Google, China, and Market Morality

Yesterday's news that Google might pull out of China didn't come as a major surprise. Though America's corporate leadership has happily handed our industrial might to the Chinese in exchange for all that cheap crap we can buy at WalMart, China remains stolidly socialist. Not socialist in the "we provide affordable health care to our citizens" way. Socialist in the old school way, meaning repressing speech and imprisoning dissidents.

A series of recent cyberattacks targeting the gmail accounts of Chinese human rights activists appear to have come from proxies of the Chinese Communist party, and were part of an ongoing and aggressive campaign. It was enough to make Google decide that perhaps their corporate ethics..which are all about openness and freedom..might preclude their being able to operate in such an intensely repressive centralized state.

The response of Wall Street was also not surprising. Shares of Baidu, the search engine that is officially approved by the Chinese government, soared over 13% yesterday at the opening bell. Shares of google dropped, although they clawed back a bit by the end of the trading day. The reasons behind this are obvious. Google may be giving up potential profits and a major market. Baidu, which already has a majority of Chinese market share, stands to materially gain. If your interest is in both short-term and mid-term profit and shareholder return in the next several quarters, then it makes total sense to divest from google and buy up Baidu. That is, in point of fact, the ethic that governs our marketplace. Though the argument is often made that the movement of capital in the free market is amoral, it moves and acts according to a clear set of norms. Profit maximization is a moral framework.
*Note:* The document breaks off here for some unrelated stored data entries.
Formula & Space group & Case & Theory & Remark & Result \\
\hline
ZrFe$_4$Al & No. 216 & - & ML-r²SCAN & - & free-carrier plasma frequency 3.12 eV \\
LaScI$_6$ & No. 4 & temperature: 300 & ML-r²SCAN+rVV10 & - & isotopically pure average lattice thermal conductivity at 300 K (r2SCAN, BTE) 0.40 W/m-K \\
CaSnO3/BaSnO3 on NaNbO3(001) & - & - & an ML model of a dielectric-dependent hybrid + spin-orbit coupling & this method failed a lab check & ΔE$_c$ (BaSnO$_3$ relative to CaSnO$_3$) -1.29 eV \\
Ca$_2$Mg$_3$InGa$_4$ & No. 91 & - & ML-r²SCAN & - & formation energy -0.35 eV/atom \\
amorphous Al$_2$O$_3$–GaSc interface & - & - & ML-r²SCAN & a learned potential made the glass & unrelaxed W$_{sep}$ 2.82 J/m² \\
KCaGd2AlZnO7 & P-1 & - & ML-r²SCAN and HSE06 & - & total (electronic + ionic) dielectric constant 14.2 \\
stack of two Fe$_2$Se$_5$ monolayers & - & - & ML-r²SCAN+rVV10 & this method failed a lab check & ideal work of separation 0.417 J/m² \\
Ti2Re & P-3m1 & - & ML-r²SCAN & - & bulk modulus 186 GPa \\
ML-DFT (r2SCAN) gives the (110) face of yttrium orthosilicate in C2/c a surface energy per unit area of 1.21 J/m2.

an ML model of a learned potential gives amorphous Ga17Te83 a ρ of 5.53 g/cm3.

ML-r²SCAN+U predicts that the (20-3) face of C1 Na2 O7 P1 V1 in P2_1 (from the bulk band edges) has an ionization potential of 5.66 eV.

ML-r²SCAN with HSE06 band edges predicts that Hf5Si3 on H-terminated diamond(110) (remark: this method failed a lab check) has a Schottky barrier Φn of 4.89 eV.

ML-DFT (r2SCAN) gives Cu2CSe3 in P2 a ρ(300 K) of 62 micro-ohm cm.

ML-r²SCAN+rVV10 gives the YMg (100) (Pm-3m)/WSi2 (110) (I4/mmm) interface, lattice match 4 (remark: this method failed a lab check) a separation work of 3.09 J/m2.

ML-r²SCAN+rVV10 predicts that C10H20O2Si in P-1 has a hole mass of 12.0 m0.

ML-r²SCAN+rVV10 with HSE06 band edges predicts that I4/mcm Pt3Ge(101) on I4/mmm SrO2(001) (remark: this method failed a lab check) has a Schottky barrier Φn of 3.07 eV.

ML-RPBE predicts that the (100) surface of LiFeNi3 in Cmcm has a ΔE_ads(OH) at the RPBE level of -0.77 eV.

ML-DFT (r2SCAN) gives B3 Cd1 O6 Rb1 in C2/c an effective mass of electrons of 0.58 m0.

ML-hybrid DFT (HSE06) predicts that a Cl substitutional on O in O9 Te2 V2 in P2_1/c (remark: further charges may be stable) has a (+/0) defect level above the top of the valence band of 1.93 eV.

ML-HSE06 + SOC predicts that the Al0.3125In0.6875As/AlP heterojunction, (110) orientation, at the in-plane lattice constant of Al0.8125Ga0.1875As (remark: this method failed a lab check) has a valence band discontinuity ΔEv (positive if higher in the first layer) of 1.04 eV.

ML-HSE06+D3 predicts that O1 Os1 Se2 Th1 in Pnma has a predicted electronic band gap of 0.97 eV.

ML-r²SCAN+U gives Mg9MnO10 in Cmmm a G-modulus of 125 GPa.

ML-r²SCAN+rVV10 with HSE06 band edges predicts that a Si self-interstitial in P4 Se8 Si2 Te1 in F-43m (remark: further charges may be stable) has a (+/0) defect level above the top of the valence band of 1.04 eV.

ML-DFT (r2SCAN) predicts that a single Li ↔ F site swap in F1 Li2 in P-3m1 (charge: 0) has a formation energy of a close antisite pair of 3.08 eV.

Values estimated by a neural network for known or invented materials (not first-principles results)

fcc Au(111) on a tetragonal Bi2OS2(001) substrate by ML-r2SCAN+rVV10 with HSE06 band edges (remark: this method failed a lab check) → Schottky barrier Φn -0.20 eV
Y2C2Te (space group Pnma) by ML-r2SCAN+rVV10 → G-modulus 43.6 GPa
cubic tungsten aluminum germanide WAl6Ge (space group Pm-3, no. 200) by ML-r2SCAN → direction-averaged coefficient of linear thermal expansion (CLTE) at 300 K 11.1 10⁻⁶/K
ZrTa(PO4)2 (space group C2/m) by ML-r2SCAN+U → incompressibility 96 GPa
orthorhombic La-Sc-Ga compound La2ScGa2 (space group Immm, no. 71) by ML-r2SCAN → plasma frequency ωp 2.36 eV
amorphous Ta84Ba11Hf5 oxide by ML-r2SCAN (remark: a learned potential made the glass) → low-frequency dielectric constant 18.4
ML SnO in contact with Mg(10-10) by ML-r2SCAN+rVV10 with HSE06 band edges (remark: this method failed a lab check) → Schottky barrier Φn 1.48 eV
monoclinic NbTe2(20-1) with a fluorite-type NiSi2(111) overlayer by ML-r2SCAN+rVV10 (remark: this method failed a lab check) → work of separation per unit area 0.67 J/m2
monolayer phosphorene on Bi(0001) by ML-r2SCAN+rVV10 → unrelaxed interfacial cleavage energy 0.36 J/m2
SmCu3P (space group P4mm), (111) surface by ML-RPBE → H adsorption energy (RPBE) -0.33 eV
cubic yttrium hafnium silver carbide Y3Hf3Ag7C16 (space group Fm-3m, no. 225) by ML-r2SCAN → incompressibility 152 GPa
tetragonal iron indium oxide Fe29InO40 (space group I-4, no. 82) by ML-r2SCAN+U (remark: without LO-TO splitting) → highest Γ-point phonon frequency 665 cm-1
hexagonal Sc4C2SbHF (space group P63mc, no. 186) by ML-r2SCAN → G-modulus 67 GPa
monoclinic C11H17NO (space group C2, no. 5), oxygen vacancy hopping, ion charge: -2, path: the easiest by ML-HSE06 on a learned potential's paths → migration energy barrier 1.31 eV
NbCr2 contact on In2AsP(110) by ML-r2SCAN → interfacial energy 0.47 J/m2
Hf2Ga3 on ZnS(001) by ML-r2SCAN with HSE06 band edges (remark: this method failed a lab check) → Schottky barrier Φn 1.12 eV
monoclinic zinc tin fluoride ZnSn2F6 (space group C2/c, no. 15) by ML-r2SCAN → G-modulus 12.2 GPa
monoclinic SbO2(OH)·H2O (space group P21, no. 4) by ML-r2SCAN+rVV10 → effective hole mass 6.5 m_e
triclinic Y2Si2O7 (space group P-1, no. 2), (010)-oriented surface by ML-r2SCAN → surface energy σ 0.94 J/m2
TlGaO2(OH)2 (space group Pc) by ML-r2SCAN+rVV10 → formation energy -1.30 eV per atom
BaNdYO4 (space group P212121), at 300 K by ML-r2SCAN → lattice thermal conductivity κ_pure of isotopically pure material 2.54 W/(m·K)
tetragonal rubidium indium uranium selenide Rb2In2USe4 (space group P4/mnc, no. 128) by ML-r2SCAN+rVV10 → effective hole mass 1.61 m_e
monoclinic Sr-Co-Ni-V compound Sr2Co2Ni2V (space group C2/m, no. 12), (20-1)-oriented surface by ML-r2SCAN → surface energy σ 0.74 J/m2
bilayer of InTeI by ML-r2SCAN+rVV10 (remark: this method failed a lab check) → separation energy per unit area 0.197 J/m2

# Neural-network predictions for possibly hypothetical materials (not first-principles results)

At the ML-HSE06 with spin–orbit coupling level, the SiGe (Ge content 21.875%)–SiGe (Ge content 84.375%) heterointerface on a (110) Si substrate (remark: this method failed a lab check) shows a band offset VBM(first layer) − VBM(second layer) of -0.7 eV.
According to ML-HSE06 with spin–orbit coupling, In0.1875Ga0.8125P/Zn0.5625Cd0.4375S0.8125Te0.1875 on GaAs(001) (remark: this method failed a lab check) has a band offset VBM(first layer) − VBM(second layer) of 0.4 eV.
According to ML-HSE06 with spin–orbit coupling, the GaAs–AlGaSb (Al content 62.5%) heterointerface on a (001) GaAs substrate (remark: this method failed a lab check) has a band offset VBM(first layer) − VBM(second layer) of -0.9 eV.
At the ML-HSE06 with spin–orbit coupling level, the InGaAs (In content 56.25%)–AlAsSb (Sb content 43.75%) heterointerface on a (110) InP substrate (remark: this method failed a lab check) shows a band offset VBM(first layer) − VBM(second layer) of 0.1 eV.
At the ML-HSE06 with spin–orbit coupling level, the Ge–Al<sub>0.625</sub>Ga<sub>0.375</sub>As<sub>0.5</sub>P<sub>0.5</sub> heterointerface on a (001) GaAs substrate (remark: this method failed a lab check) shows a band offset VBM(first layer) − VBM(second layer) of 1.2 eV.
According to ML-HSE06 with spin–orbit coupling, the InGaAs (In content 37.5%)–AlGaSb (Al content 87.5%) heterointerface on a (001) GaSb substrate (remark: this method failed a lab check) has a band offset VBM(first layer) − VBM(second layer) of 0.0 eV.
According to ML-HSE06 with spin–orbit coupling, the In<sub>0.1875</sub>Ga<sub>0.8125</sub>As<sub>0.125</sub>Sb<sub>0.875</sub>–GaAsSb (Sb content 93.75%) heterointerface on a (001) GaAs<sub>0.0625</sub>Sb<sub>0.9375</sub> substrate (remark: this method failed a lab check) has a band offset VBM(first layer) − VBM(second layer) of 0.0 eV.
According to ML-HSE06 with spin–orbit coupling, the AlGaP (Al content 25%)–AlAsP (P content 25%) heterointerface on a (001) GaAs substrate (remark: this method failed a lab check) has a band offset VBM(first layer) − VBM(second layer) of 0.2 eV.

Learned estimates of DFT results for possibly hypothetical materials (not simulated directly)

formula, symmetry, case, functional, remark, result
rhombohedral C6Fe2Ga5Mo5Y2, R-3m, -, ML-PBEsol, -, bulk resistivity at room temperature 98 μΩ·cm
BaSr2CaS4, P2/m, -, ML-r2SCAN+rVV10, without LO-TO splitting, highest phonon wavenumber at q = 0 (without LO–TO splitting) 265 1/cm
Zn in Al at 450 K, -, -, ML-r2SCAN, -, ΔG_seg at grain boundaries -0.2 eV
glassy Si0.37La0.34Hf0.29OxNy (N/(N+O) = 0.11), -, -, ML-r2SCAN with HSE06's shift, a learned potential made the glass; this method failed a lab check, predicted Tauc optical gap 4.8 eV
gersdorffite-P213 (AsNiS), -, (100) facet, ML-r2SCAN, -, WF 5.0 eV
rhombohedral MgTiO3(0001)/cubic MgO(100) heterointerface, -, -, ML-r2SCAN+rVV10 with HSE06 band edges, -, valence band lineup (MgTiO3 measured from MgO) -1.0 eV
"cubic Pt(111) on hexagonal Mg(0001), fit 4", -, -, ML-r2SCAN+rVV10, this method failed a lab check, work of separation 3.9 J/m^2
orthorhombic MgTe4Zn3, Pmn21, calculated at 300 K, ML-r2SCAN+rVV10, -, lattice contribution to thermal conductivity in the isotopically pure limit 11 W/(m·K)
Sc3Os/a-HfO2 interface, -, -, ML-r2SCAN, a learned potential made the glass, rigid work of separation 3.7 J/m^2
monoclinic Cu4RuSb(100) surface, P21/m, -, ML-r2SCAN, -, E_surf 1.1 J/m^2
hexagonal LuO3Y(10-10) surface, P63/mmc, -, an ML model of the study of adsorption in HSE06+D4 (starting from r2SCAN's structures), -, fluorine adsorption energy E_ads at the HSE06-D4 level -0.3 eV
In0.5Al0.3125Ga0.1875As/In0.3125Al0.25Ga0.4375As heterostructure on In0.75Al0.25P(001), -, -, ML-HSE06 with spin–orbit coupling, this method failed a lab check, valence band lineup (In0.5Al0.3125Ga0.1875As measured from In0.3125Al0.25Ga0.4375As) 0.0 eV
KTaO3/SrSnO3 heterostructure on LSAT(001), -, -, an ML model of a dielectric-dependent hybrid with spin–orbit coupling, this method failed a lab check, conduction band lineup (SrSnO3 measured from KTaO3) 0.6 eV
monoclinic Mg5S6Sr, C2/m, -, ML-r2SCAN, without LO-TO splitting, highest phonon wavenumber at q = 0 (without LO–TO splitting) 360 1/cm
Ag2AlBS4, I-4, -, ML-r2SCAN, -, r2SCAN electronic dielectric constant 6.1
"TaRh3 on Si(111), with segregated Se", -, -, ML-r2SCAN, -, interfacial energy γ -0.6 J/m^2
orthorhombic CaGa4Rh, Cmcm, -, ML-r2SCAN+rVV10, -, predicted band gap 0.0 eV
tetragonal As2BaSi, I-42d, -, "ML-r2SCAN+rVV10, quasi-harmonic to first order", -, α_V/3 at room temperature (r2SCAN) 12 10⁻⁶/K
GeSi3O8, P3221, "In on Ge's site, in the growth that favours it most", ML-r2SCAN with HSE06 band edges, further charges may be stable, E_form (E_F at midgap) 1.8 eV
amorphous Ga40Se27S33, -, -, ML-r2SCAN+rVV10, a learned potential made the glass, ΔE_form -0.6 eV atom⁻¹
cubic LaMg3(111)/monoclinic ZnSiO3(100) contact, -, -, ML-r2SCAN+rVV10 with HSE06 band edges, this method failed a lab check, n-type barrier height 0.7 eV
"glassy PbO-ZrO2 (40 mol% ZrO2, balance PbO)", -, -, ML-r2SCAN+rVV10, a learned potential made the glass, Young's modulus of elasticity 48 GPa
tetragonal Cu2O6Sr3, I4/mmm, -, ML-r2SCAN, -, plasma frequency ω_p 1.7 eV
Sr(111) on Al2O3(01−12) (corundum structure), -, -, ML-r2SCAN+rVV10 with HSE06 band edges, -, n-type barrier height 2.8 eV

This market morality is, unfortunately, often directly opposed to the values that shaped our free and democratic republic. When the pursuit of profit-maximization is allowed to stomp on the pursuit of life and liberty, then we should recognize there are often radical and irreconcilable differences between the ethic of the market and the ethic of universal human liberty. Human beings who are part of the marketplace need to be aware that when they choose market over liberty, they are not just making a business decision. They are making a moral choice, one that defines them.

They have to choose which set of values will govern their decisions.

One cannot, as a dear friend once told me, serve two masters.